The templates are well coded so if you are comfortable doing some HTML and CSS edits you could fix these issues yourself. Again, my advice would be to test the service out thoroughly first and be aware of it’s strengths and weaknesses before clicking the buy button.
WP Theme Generator hasn’t been out long so I’m hoping that we will see many improvements over the next 6 months. They wisely built it upon a framework which means that they can keep improving the functionality of WP Theme Generator designs by simply updating the framework. As the framework grows, the benefit of using WP Theme Generator will too. Despite some of the issues I mentioned above, I can’t help but like WP Theme Generator due to how easy it is to create unique themes and share them with others. If they can address some important issues and offer lighter designs that don’t use as many images, it will gain a lot of fans.

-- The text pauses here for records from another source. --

Output of a DFT surrogate for materials that may not exist.

Calculations on Na2CO3 (P2_1/m) with ML-r2SCAN meta-GGA yield an ε0 − ε∞ of 3.55.
With ML-r2SCAN meta-GGA, we obtain for Dy3Mn2TeO6F5 (Aea2) (T = 300 K) a median phonon mean free path for heat conduction of 22.8 nm.
With ML-r2SCAN with spin–orbit coupling, we obtain for RbLaTe2O8 (C2/c) a k-linear spin-splitting coefficient of the valence band of 0.0000 eV Å.
With ML-r2SCAN meta-GGA, we obtain for Y5Ru2Cu (I4/mcm) a universal elastic anisotropy (AU) of 0.61.
With ML-DD-r2SCANH with spin-orbit coupling, we obtain for Al4As3P (I4_1/a) an offset of the lowest direct gap above the band gap computed with DD-r²SCANH of 0.031 eV.
With ML-r2SCAN shifted to the HSE06 gap, we obtain for TiAgH2S2NO8 (P-1) a real refractive index (589 nm) of 1.84.
With ML-r2SCAN meta-GGA, we obtain for Ce3Ti3Mn8Fe2 (P4/mmm) a reflectance (λ = 550 nm) of 54.1 %.
Calculations on SrMnAl3P3Se13O4 (P-1) with ML-r2SCAN+U yield a valence-band separation Ev1 − Ev2 within the VBM spin channel of 0.045 eV.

Machine-learning estimates for known or invented materials (not first-principles results)

| crystal | symmetry | theory | modulus of elasticity in shear [GPa] |
|---|---|---|---|
| NiPt₅As | P4/mmm | ML-DFT-r2SCAN | 68 |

Values estimated by a neural network (not first-principles results).

[ML-r2SCAN+rVV10] tetragonal ZrO2(101)/trigonal HfSe2(0001): closest atomic contact across the interface = 3.09 Å
[ML-r2SCAN+rVV10] fcc Pt(111)/orthorhombic Ru4Si3(001): closest atomic contact across the interface = 2.35 Å
[ML-r2SCAN+rVV10] orthorhombic LaCrO3(100)/orthorhombic Ca2Si(001): closest atomic contact across the interface = 2.18 Å
[ML-r2SCAN+rVV10] cubic SiC2N4(110)/tetragonal TiAl3(001): closest atomic contact across the interface = 1.94 Å
[ML-r2SCAN+rVV10] Fm-3m Na2O(111) on I4/mcm Ta2Si(101): closest atomic contact across the interface = 1.96 Å
[ML-r2SCAN+rVV10] orthorhombic BaI2(001)/kesterite Cu2ZnSnS4(100): closest atomic contact across the interface = 2.73 Å
[ML-r2SCAN+rVV10] orthorhombic AlInN2(110) [wurtzite (10-10)]/hexagonal AlN(11-20): closest atomic contact across the interface = 1.85 Å
[ML-r2SCAN+rVV10] Pnma YF3(101) on Fm-3m CaF2(110): closest atomic contact across the interface = 2.19 Å
[ML-r2SCAN+rVV10] orthorhombic Ni3B(011)/trigonal GaPO4(10-10): closest atomic contact across the interface = 1.81 Å
[ML-r2SCAN+rVV10] fcc Ag(111)/tetragonal TeO2(110): closest atomic contact across the interface = 2.44 Å
[ML-r2SCAN+rVV10] scheelite-type HfGeO4(001)/orthorhombic AgCu2PS4(010): closest atomic contact across the interface = 2.16 Å
[ML-r2SCAN+rVV10] cubic K2SnCl6(100)/hexagonal CdSe(10-10): closest atomic contact across the interface = 2.80 Å
[ML-r2SCAN+rVV10] fluorite-type NiSi2(111)/trigonal HfSe2(0001): closest atomic contact across the interface = 2.73 Å
[ML-r2SCAN+rVV10] cubic IrP3(110)/half-Heusler LiZnN(110): closest atomic contact across the interface = 1.80 Å
[ML-r2SCAN+rVV10] cubic BaMoO3(111)/L12 NbIr3(110), coincidence cell 2: closest atomic contact across the interface = 2.25 Å
[ML-r2SCAN+rVV10] hexagonal GaN(0001)B/monoclinic HfS3(001): closest atomic contact across the interface = 2.20 Å
[ML-r2SCAN+rVV10] tetragonal SnO2(101)/hexagonal Ru(0001): closest atomic contact across the interface = 2.04 Å
[ML-r2SCAN+rVV10] Cmcm YGe3(001) on P42/mnm TiO2(100): closest atomic contact across the interface = 2.04 Å
[ML-r2SCAN+rVV10] rhombohedral LaCuO3(01-12)/cubic RhSi(100): closest atomic contact across the interface = 1.65 Å
[ML-r2SCAN+rVV10] tetragonal Cu2WS4(001)/monoclinic Ba3P14(010): closest atomic contact across the interface = 3.05 Å
[ML-r2SCAN+rVV10] cubic ScPd3(100)/cubic V3Ge(100): closest atomic contact across the interface = 2.43 Å
[ML-r2SCAN+rVV10] P212121 BaSiO3(001) on F-43m ZnTe(110): closest atomic contact across the interface = 1.99 Å
[ML-r2SCAN+rVV10] rock-salt ErAs(100)/rock-salt NaI(100): closest atomic contact across the interface = 3.12 Å
[ML-r2SCAN+rVV10] cubic AlP(110)/cubic ZrRu(111): closest atomic contact across the interface = 2.31 Å
[ML-r2SCAN+rVV10] trigonal HfS2(0001)/cubic CoSi2(111): closest atomic contact across the interface = 2.40 Å
[ML-r2SCAN+rVV10] tetragonal SrTiN2(001)/chalcopyrite CuInTe2(001): closest atomic contact across the interface = 2.16 Å
[ML-r2SCAN+rVV10] cubic FeRh(110)/fcc Au(110): closest atomic contact across the interface = 2.61 Å
[ML-r2SCAN+rVV10] orthorhombic ScGe2(010)/hexagonal CaTa4O11(11-22): closest atomic contact across the interface = 2.05 Å
[ML-r2SCAN+rVV10] cubic GaSb(110)/orthorhombic BaPd(010): closest atomic contact across the interface = 2.51 Å
[ML-r2SCAN+rVV10] Pm-3m Ni3Si(110) on Fm-3m TbN(100): closest atomic contact across the interface = 1.93 Å
[ML-r2SCAN+rVV10] Pnma Ni3B(001) on P-3m1 Sc2C(01-11): closest atomic contact across the interface = 1.80 Å
[ML-r2SCAN+rVV10] cubic Ge(111)/tetragonal K2PdCl4(100): closest atomic contact across the interface = 2.85 Å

Compound; Symmetry; Method; Result
Cs2Co3ScF12; P-1; ML-HSE; optical permittivity ε_opt 2.5
In2SnBi; Pmmn; ML-r2SCAN+rVV10; formation energy from the elements 0.0 eV/atom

YSc$_3$GeS$_7$ (I4$_1$/amd, tetragonal) | ML-HSE06 | estimated bandgap 1.3 eV
Hf$_3$Sc$_3$Ga$_2$Pd (P$\bar{1}$, triclinic) | ML-HSE06 | estimated bandgap 0.0 eV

WP Theme Generator currently retails for $29 for 6 months access. A free version does exist though it only lets you download the HTML and CSS of a created design once so isn’t really practical. The premium version offers pretty good value though. It allows you to download an unlimited number of designs and it permits you to
download layered psd files for thousands of gallery elements.
Premium license owners can also save designs and download them later and there is an option to download exclusive themes too. They also provide support to premium members via email, chat and skype. It’s a fantastic deal when you take all of this into consideration.
If you would like to know more about WP Theme Generator, I encourage you to try the service out and see what type of design you can create.